WHAT THE TASK REQUIRES: According to the text on the decriminalization of suicide, on what date was suicide decriminalized by the signature of President Mary Robinson?

═══ TEXT PASSAGE ═══

Neville brought the matter back to the Seanad: “There was no chance of debate at the time because suicide was not a ‘discussable’ issue. In fact, all the advice I got was not to go near the subject as it would seriously damage my political situation and would also hurt people who were bereaved by suicide.”

He persisted and, in late 1990, he brought a Bill on decriminalisation before the Seanad, but the Fianna Fáil-Progressive Democrat government in power at the time rejected it.

He then brought a second Bill, and a third. "To make a long story short, [then-Minister for Justice] Máire Geoghegan-Quinn accepted my Bill but the government introduced it as their own Bill and suicide was decriminalised by signature of President Mary Robinson on July 1st, 1993."

Neville says he then put the issue to one side for a while: "I didn't want to be known as the Suicide Senator." But before long he returned to the subject and pressed for a task force on suicide prevention, similar to the Finnish model, which was established by then-Minister for Health and fellow-Limerickman Michael Noonan in November 1995.

═══ INFORMATION ═══

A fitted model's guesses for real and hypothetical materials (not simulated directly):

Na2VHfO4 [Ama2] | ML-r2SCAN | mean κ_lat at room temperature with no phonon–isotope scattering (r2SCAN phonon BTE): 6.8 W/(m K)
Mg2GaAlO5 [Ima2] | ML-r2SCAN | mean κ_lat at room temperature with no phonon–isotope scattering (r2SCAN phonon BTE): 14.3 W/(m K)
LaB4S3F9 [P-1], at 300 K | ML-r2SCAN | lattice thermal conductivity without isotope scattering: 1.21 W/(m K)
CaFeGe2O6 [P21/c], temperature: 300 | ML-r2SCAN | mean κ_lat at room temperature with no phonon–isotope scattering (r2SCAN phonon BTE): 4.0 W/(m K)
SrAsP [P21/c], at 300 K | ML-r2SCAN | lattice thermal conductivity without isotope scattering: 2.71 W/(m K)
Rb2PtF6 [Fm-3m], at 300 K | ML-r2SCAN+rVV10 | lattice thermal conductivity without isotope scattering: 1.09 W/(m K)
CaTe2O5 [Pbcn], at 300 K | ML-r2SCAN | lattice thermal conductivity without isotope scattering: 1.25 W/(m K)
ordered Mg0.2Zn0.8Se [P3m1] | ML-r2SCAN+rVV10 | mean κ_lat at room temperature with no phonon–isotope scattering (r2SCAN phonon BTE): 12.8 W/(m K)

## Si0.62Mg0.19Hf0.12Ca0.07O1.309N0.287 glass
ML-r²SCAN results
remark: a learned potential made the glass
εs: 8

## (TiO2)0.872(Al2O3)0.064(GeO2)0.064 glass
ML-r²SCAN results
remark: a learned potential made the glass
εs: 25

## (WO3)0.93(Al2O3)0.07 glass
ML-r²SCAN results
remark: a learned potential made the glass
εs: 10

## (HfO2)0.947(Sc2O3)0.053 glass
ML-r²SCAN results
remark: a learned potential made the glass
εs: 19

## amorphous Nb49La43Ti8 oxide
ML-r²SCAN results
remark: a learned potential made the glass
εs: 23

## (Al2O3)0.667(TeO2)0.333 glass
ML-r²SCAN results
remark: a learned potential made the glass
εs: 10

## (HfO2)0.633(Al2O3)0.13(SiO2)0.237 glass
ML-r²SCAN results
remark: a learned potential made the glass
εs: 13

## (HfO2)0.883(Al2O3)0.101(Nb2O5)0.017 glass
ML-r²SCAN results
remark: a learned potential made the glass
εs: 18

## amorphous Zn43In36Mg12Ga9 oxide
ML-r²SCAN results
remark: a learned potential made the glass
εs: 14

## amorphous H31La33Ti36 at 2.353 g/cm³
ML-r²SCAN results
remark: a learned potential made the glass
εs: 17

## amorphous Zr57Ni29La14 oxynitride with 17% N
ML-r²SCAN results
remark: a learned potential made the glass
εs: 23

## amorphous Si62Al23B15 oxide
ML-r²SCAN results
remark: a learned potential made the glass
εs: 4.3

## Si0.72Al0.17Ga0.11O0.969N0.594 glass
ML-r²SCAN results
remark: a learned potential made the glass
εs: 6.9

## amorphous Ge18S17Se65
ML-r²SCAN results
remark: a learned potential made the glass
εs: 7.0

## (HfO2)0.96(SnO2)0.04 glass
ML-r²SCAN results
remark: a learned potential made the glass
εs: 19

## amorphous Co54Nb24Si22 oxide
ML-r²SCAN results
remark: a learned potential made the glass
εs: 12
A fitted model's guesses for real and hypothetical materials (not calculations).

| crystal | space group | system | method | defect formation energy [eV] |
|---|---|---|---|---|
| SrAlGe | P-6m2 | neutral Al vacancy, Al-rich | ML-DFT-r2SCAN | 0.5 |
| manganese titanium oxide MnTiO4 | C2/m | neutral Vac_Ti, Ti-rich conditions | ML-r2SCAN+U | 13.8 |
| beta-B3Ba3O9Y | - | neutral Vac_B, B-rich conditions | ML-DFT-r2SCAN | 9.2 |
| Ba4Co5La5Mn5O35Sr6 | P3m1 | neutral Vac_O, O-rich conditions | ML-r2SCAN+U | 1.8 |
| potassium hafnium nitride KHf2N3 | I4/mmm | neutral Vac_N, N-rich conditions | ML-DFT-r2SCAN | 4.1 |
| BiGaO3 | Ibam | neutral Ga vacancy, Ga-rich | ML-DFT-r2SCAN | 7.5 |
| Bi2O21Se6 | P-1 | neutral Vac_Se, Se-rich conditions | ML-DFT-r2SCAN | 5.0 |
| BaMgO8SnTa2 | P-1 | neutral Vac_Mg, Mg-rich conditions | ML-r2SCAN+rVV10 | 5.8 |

═══

TASK OUTPUT: July 1st, 1993